## [Extract]

This refund is returned to the gas payer (the `target` that called `APPROVE(APPROVE_PAYMENT)` or `APPROVE(APPROVE_PAYMENT_AND_EXECUTION)`) and added back to the block gas pool. *Note: This refund mechanism is separate from EIP-3529 storage refunds.*

### Mempool

The transaction mempool must carefully handle frame transactions, as a naive implementation could introduce denial-of-service vulnerabilities. The fundamental goal of the public mempool rules is to avoid allowing an arbitrary number of transactions to be invalidated by a single environmental change or state modification. Beyond this, the rules also aim to minimize the amount of work needed to complete the initial validation phase of a transaction before an acceptance decision can be made.

## [Task item]
Please answer these from the extract on frame transactions:
1. To whom is the refund returned?
2. From which other refunds is this mechanism separate?
3. What could a naive implementation of the mempool introduce?

## [Data shown]
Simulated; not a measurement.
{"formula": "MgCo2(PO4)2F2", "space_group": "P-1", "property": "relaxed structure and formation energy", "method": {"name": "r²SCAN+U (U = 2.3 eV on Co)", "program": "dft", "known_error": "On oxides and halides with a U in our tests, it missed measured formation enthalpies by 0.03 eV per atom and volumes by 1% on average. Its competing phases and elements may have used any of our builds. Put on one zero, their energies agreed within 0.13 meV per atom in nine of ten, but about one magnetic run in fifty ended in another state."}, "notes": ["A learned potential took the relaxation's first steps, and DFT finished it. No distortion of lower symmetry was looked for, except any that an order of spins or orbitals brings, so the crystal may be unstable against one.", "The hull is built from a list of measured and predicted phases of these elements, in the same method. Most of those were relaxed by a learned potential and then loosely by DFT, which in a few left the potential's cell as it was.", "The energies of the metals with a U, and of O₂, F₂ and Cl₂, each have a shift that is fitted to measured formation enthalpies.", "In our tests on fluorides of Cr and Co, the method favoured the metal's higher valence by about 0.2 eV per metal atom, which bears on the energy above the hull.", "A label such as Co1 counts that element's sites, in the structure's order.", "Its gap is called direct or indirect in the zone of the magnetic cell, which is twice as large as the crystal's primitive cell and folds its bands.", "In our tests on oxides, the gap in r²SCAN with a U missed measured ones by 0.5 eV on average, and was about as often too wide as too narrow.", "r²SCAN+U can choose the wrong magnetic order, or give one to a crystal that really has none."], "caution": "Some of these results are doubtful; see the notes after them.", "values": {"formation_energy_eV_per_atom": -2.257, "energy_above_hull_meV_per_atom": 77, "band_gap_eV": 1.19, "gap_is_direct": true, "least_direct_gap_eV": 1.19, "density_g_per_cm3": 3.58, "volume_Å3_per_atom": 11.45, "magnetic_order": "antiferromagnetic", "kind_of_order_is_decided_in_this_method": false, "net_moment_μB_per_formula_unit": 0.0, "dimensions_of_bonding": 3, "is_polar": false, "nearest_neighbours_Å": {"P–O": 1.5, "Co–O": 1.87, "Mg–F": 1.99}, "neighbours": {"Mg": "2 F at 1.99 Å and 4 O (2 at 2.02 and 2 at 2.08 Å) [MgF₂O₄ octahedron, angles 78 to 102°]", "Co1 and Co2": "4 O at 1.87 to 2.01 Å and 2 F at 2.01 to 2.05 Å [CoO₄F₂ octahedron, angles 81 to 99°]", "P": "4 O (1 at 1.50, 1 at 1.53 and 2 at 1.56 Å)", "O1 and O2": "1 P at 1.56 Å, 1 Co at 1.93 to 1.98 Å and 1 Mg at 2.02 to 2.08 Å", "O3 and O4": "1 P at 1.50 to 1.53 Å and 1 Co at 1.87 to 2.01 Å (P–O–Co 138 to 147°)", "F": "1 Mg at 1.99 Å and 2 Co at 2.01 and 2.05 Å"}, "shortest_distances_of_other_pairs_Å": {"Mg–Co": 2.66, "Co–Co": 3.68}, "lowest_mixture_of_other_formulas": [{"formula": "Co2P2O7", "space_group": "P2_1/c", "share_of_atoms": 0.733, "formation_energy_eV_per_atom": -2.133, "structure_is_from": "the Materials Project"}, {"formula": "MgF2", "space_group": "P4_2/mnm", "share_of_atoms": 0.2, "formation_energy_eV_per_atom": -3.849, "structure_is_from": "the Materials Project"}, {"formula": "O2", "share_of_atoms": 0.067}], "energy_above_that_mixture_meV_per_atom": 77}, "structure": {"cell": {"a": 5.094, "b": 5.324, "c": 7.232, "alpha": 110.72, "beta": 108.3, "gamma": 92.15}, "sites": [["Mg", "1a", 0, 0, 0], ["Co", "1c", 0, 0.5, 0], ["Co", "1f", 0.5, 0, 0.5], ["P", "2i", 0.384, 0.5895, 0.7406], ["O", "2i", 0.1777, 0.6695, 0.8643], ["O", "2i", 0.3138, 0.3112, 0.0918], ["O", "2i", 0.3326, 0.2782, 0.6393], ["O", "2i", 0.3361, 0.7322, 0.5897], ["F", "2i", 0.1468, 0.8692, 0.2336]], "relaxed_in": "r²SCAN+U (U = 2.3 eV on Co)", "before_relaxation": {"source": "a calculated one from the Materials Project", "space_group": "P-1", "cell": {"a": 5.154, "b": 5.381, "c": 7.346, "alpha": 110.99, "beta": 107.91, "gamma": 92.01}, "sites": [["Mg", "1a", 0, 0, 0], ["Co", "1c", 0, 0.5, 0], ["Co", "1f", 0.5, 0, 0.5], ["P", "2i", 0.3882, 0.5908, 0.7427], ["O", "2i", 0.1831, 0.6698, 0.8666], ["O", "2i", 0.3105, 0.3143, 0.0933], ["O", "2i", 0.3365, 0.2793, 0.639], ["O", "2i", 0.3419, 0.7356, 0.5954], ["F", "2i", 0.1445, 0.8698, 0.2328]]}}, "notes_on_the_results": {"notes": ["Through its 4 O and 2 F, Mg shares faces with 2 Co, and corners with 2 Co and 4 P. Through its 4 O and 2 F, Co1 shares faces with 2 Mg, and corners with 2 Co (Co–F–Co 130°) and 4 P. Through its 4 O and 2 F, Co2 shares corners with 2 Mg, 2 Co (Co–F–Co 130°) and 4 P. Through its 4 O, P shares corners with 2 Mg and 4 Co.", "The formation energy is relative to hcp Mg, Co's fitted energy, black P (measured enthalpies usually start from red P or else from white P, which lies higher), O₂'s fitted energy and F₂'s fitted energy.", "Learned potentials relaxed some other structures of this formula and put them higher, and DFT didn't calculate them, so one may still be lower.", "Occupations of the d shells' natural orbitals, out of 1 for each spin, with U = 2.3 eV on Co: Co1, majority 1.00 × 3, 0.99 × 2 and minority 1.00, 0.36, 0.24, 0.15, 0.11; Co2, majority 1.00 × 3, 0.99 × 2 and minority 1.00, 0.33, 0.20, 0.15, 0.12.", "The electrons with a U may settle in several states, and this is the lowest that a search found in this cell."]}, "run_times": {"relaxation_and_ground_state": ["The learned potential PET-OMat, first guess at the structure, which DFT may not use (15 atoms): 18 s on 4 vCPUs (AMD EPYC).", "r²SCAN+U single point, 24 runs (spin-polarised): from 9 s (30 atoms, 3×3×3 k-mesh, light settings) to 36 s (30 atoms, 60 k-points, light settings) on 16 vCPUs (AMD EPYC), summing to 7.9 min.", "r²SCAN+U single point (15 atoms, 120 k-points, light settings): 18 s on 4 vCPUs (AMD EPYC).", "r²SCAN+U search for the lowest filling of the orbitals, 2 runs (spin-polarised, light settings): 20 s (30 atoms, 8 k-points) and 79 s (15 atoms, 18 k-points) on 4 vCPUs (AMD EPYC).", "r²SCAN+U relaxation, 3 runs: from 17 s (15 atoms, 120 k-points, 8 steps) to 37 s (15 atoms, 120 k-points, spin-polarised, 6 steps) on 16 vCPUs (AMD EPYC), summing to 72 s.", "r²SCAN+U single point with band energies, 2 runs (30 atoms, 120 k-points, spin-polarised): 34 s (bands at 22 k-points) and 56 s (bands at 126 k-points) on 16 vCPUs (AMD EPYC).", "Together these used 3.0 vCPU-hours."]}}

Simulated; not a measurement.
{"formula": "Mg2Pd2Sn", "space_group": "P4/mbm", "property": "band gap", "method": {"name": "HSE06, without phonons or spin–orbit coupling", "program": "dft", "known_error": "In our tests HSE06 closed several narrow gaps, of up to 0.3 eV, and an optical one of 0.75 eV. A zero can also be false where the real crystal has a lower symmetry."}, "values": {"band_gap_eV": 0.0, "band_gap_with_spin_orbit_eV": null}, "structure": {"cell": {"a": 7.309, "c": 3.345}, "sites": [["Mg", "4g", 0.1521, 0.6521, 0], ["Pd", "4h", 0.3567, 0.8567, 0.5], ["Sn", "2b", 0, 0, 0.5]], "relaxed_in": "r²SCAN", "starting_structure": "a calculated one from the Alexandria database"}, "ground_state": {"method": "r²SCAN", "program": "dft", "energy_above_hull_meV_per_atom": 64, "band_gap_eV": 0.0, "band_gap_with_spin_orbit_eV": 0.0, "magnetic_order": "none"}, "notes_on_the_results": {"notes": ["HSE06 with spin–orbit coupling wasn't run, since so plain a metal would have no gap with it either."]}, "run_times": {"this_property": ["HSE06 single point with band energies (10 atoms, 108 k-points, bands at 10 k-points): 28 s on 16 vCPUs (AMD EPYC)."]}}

## [Answer to this exercise]
1. The gas payer, meaning the `target` that called `APPROVE(APPROVE_PAYMENT)` or `APPROVE(APPROVE_PAYMENT_AND_EXECUTION)`.
2. EIP-3529 storage refunds.
3. Denial-of-service vulnerabilities.